Buoyed by its recent antiterrorism successes in facing down Syria and capturing Abdullah Ocalan, leader of the Kurdistan Workers Party (PKK), Turkey now turns its sights on Iran. A series of Turkish-Iranian security meetings tomorrow through Friday will focus on Tehran's allegedly growing support to anti-Turkish organizations. In trying to convince Tehran to curtail assistance to these groups, Ankara wields clear military and economic assets. Leveraging that edge into a change in Iranian behavior, however, will be a difficult task.
Recent Incidents. With the PKK having announced last week that it will withdraw its fighters from Turkey, the Turkish-Iranian security meetings take on added significance for Ankara, which accuses Tehran of supporting the separatists. Iran could well be a major gathering-point for the retreating insurgents. Turkey, which has been noncommittal regarding its view of the PKK's withdrawal plans, will have to decide whether to try to capture the departing militants or to accept the withdrawal without contest. If it chooses the former course, Ankara will demand that Tehran help by blocking the border and turning over the fighters.
The security meetings will take place following serious bilateral tension fueled by Iran's capture of two Turkish soldiers, accusations from Tehran that Turkey bombed Iranian territory, and some of the harshest criticisms of the Iranian regime ever leveled by a Turkish official--all within the past month. Presumably to ease the tension, Iran today returned the soldiers to Turkey. They had been captured two weeks ago after apparently straying into Iranian territory while pursuing the PKK; rather than return the soldiers immediately, Iran initially announced that they would be put on trial. The soldiers' capture followed Tehran's complaint just days earlier that Turkey had bombed an Iranian border town, killing five people and wounding ten; the alleged bombing was at the mountainous junction of the Iranian, Iraqi, and Turkish borders--a favorite redoubt of the PKK. Turkish military officials denied the charge, insisting their planes had been in the area bombing PKK camps in northern Iraq and did not miss their targets. Turkey did, however, send a delegation to Iran to investigate.
Just a week before the alleged Turkish trespasses into Iran, Turkish prime minister Bulent Ecevit labeled student protest demonstrations rocking Iran's cities a "natural" reaction against an "outdated regime of oppression." This criticism was particularly striking coming from Ecevit, who has long emphasized the need for Turkey to develop good ties with its Middle Eastern neighbors, whatever their regimes, and who, as prime minister in February 1979, had quickly recognized the fledgling Islamic republic next door. Until two years ago, when Turkish military officials began to voice long-held convictions about Iranian support to Turkish Islamic fundamentalists, Ankara almost never openly confronted Tehran. Its "pragmatic" approach extends even to exempting visiting Iranian officials from diplomatic obligations to pay respect to the memory of Turkey's secularist state founder, Kemal Ataturk.

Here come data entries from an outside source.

First-principles data

At the hybrid DFT (HSE06) level, BaTaNO2 (No. 99) shows a cell parameter a of 4.046 angstrom, a unit cell dimension c of 4.332 angstrom, a calculated density of 8.531 g/cm3 and an average nearest-neighbor distance of 2.117 angstrom. At the DFT-PBEsol level, Tl2HfBr2I4 (C2/m) (remark: without LO-TO splitting) shows a highest-frequency Γ mode without LO–TO splitting of 199 cm-1.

Simulation summary

Calculations on SiCl(CH3)3* dissociation to Si(CH3)3* + Cl* at the (0001) surface of cobalt with RPBE//rev-vdW-DF2 yield a TS energy vs. gas-phase reactant of 1.30 eV.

Simulation summary

HSE06 predicts that orthorhombic NaLiWO$_{4}$ in No. 24 has a calculated smallest direct band-gap energy E$_{g}$,dir of 6.44 eV.

r2SCAN+U gives orthorhombic BaNi$_{3}$O$_{6}$ in No. 63 a density of 5.22 g cm⁻³ and an energy relative to competing phases of 30 meV atom⁻¹.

crystal  case  method  remark  result
bare silicon (001) surface with a 2×1 reconstruction  band of the symmetric Si-H stretch of SiH2 bonded to Si (one mode per cell) at the reacting site after the step Si2H6(g) → Si2H5* + H* (at the two atoms of one dimer (bare Si and bare Si)), 2.4 nm² per periodic cell  rev-vdW-DF2  not checked against measurements; the product may have lower forms  infrared band strength per cell for out-of-plane polarisation 4.2 km/mol
OH-terminated α-cristobalite SiO2(101) with 4.9 single Si-OH groups per nm²  band of the O-H stretch of hydrogen-bonded OH bonded to Si (the lower in wavenumber of 2 such; one mode per cell) at the reacting site after the step O-SiH2I* + H2O → O-SiH2(OH)* + HI (earlier: SiH2I2 binds at O-H and loses I as HI), 1.6 nm² per periodic cell  GGA-PBEsol  not checked against measurements; the product may have lower forms; rough, from few k-points  in-plane IR intensity per cell (x + y) 1300 km/mol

Within SCAN+rVV10, rhombohedral Ba2PdRh in R3m is found to have an average volume per atom of 36.6 Å³/atom.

compound & space group & functional & remark & photon energy at which the direct absorption coefficient reaches 1 μm⁻¹ [eV] & theoretical onset–gap separation (E$_{onset}$ − E$_{gap}$) [eV] & photon energy at which the direct absorption coefficient reaches 10 μm⁻¹ [eV] & direct absorption coefficient at 589 nm [per μm] & theoretical maximum power conversion efficiency of a 0.5 μm thick solar cell from direct absorption [%] \\
\hline
Ac$_2$O$_2$Te & I4/mmm & r²SCAN shifted to the HSE06 gap & - & 3.08 & 0.14 & 3.40 & 0.00 & 3.5 \\
C15H12N2O4 & P-1 & r²SCAN+rVV10 shifted to the HSE06 gap & - & 2.82 & 0.02 & 3.63 & 0.00 & 5.2 \\
Sr$_2$ZnO$_2$IBr & I4mm & r²SCAN shifted to the HSE06 gap + SOC & - & 4.29 & 1.14 & 5.13 & 0.00 & 0.0 \\
Np$_2$O(PO$_4$)$_2$ & Cmce & r²SCAN shifted to the HSE06 gap & - & 3.43 & 0.04 & 3.99 & 0.00 & 1.5 \\
KAgYBr$_5$ & C2/c & r²SCAN+rVV10 shifted to the HSE06 gap & - & 4.54 & 0.18 & 4.81 & 0.00 & 0.0 \\
M'-holmium tantalate & - & r²SCAN shifted to the HSE06 gap & 4f levels left out & 6.14 & 0.44 & 6.36 & 0.00 & 0.0 \\
Li3Pm2YS6 & C2/m & r²SCAN shifted to the HSE06 gap & 4f levels left out & 3.65 & 0.91 & 3.72 & 0.00 & 0.6 \\
Cs$_3$K$_2$TlF$_6$ & C2/m & r²SCAN shifted to the HSE06 gap & - & 5.60 & 0.29 & 5.66 & 0.00 & 0.0 \\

Simulation summary

compound & space group & case & method & result \\
\hline
LiAg & - & (110) film, about 11 Å thick, with Gd for the outermost Li & PBEsol & largest atomic spin magnetic moment 7.180 Bohr magnetons \\
As5In6Sb & Pm, #6 & neutral indium vacancy (site 3 of 6), calculated in a cell of 24 atoms & r2SCAN & avg. 1NN radial relaxation around the defect (+ outward, − inward) -0.195 Å; greatest distance moved by any host atom 0.266 Å \\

Ongoing Disputes. Ideologically, secular Turkey and Islamist Iran are polar opposites. Naturally, each sees the other as an unwelcome example and source of inspiration to subversives within its own society. But current Turkish unhappiness with Iran goes well beyond philosophical disagreement. Turkish officials are convinced Iran has emerged as the region's leading supporter of the PKK, even while continuing its long-time support to Islamist movements within Turkey. Turks now reject the notion that PKK cross-border activity is strictly the result of Iran's inability to control its border--Tehran's traditional explanation--though some Turkish officials privately blame the hostile action strictly on Iranian hardliners acting independently, rather than on the government of President Muhammad Khatami. Turkish officials reported believe that Iran provides the PKK with weapons, training, and funds, and that it hosts up to fifty PKK camps. Ecevit recently claimed that "after Syria halted its support of the PKK to a certain extent, Iran took over Syria's role [as the PKK's leading state supporter]."
Iran generally sees Turkey as a pro-U.S., and now pro-Israeli, regional rival of growing strength--in short, as an agent and potential launching pad for its enemies. The Iranians particularly object to a 1996 Turkish-Israeli military cooperation agreement that allows Israeli jets to exercise in Turkish airspace four times a year. Iran's concerns that Turkey has brought the once-distant Israeli enemy to the edge of the Iranian border are fanned by numerous press reports suggesting that Turkey and Israel are cooperating in intelligence-gathering against Iran. Tehran also suspects Turkey of subversion. It accuses Ankara of giving refuge to members of the Mujahedin-e Khalq, opponents of the Iranian regime. (This is not quite the mirror-image of Turkey's accusations about Iranian support for the PKK, as Iran does not claim that the group uses Turkish territory to attack Iran.) Tehran also probably worries that Ankara seeks to subvert the Islamic Republic's large Turkic-language-speaking Azeri minority, which constitutes some one-fourth of Iran's population.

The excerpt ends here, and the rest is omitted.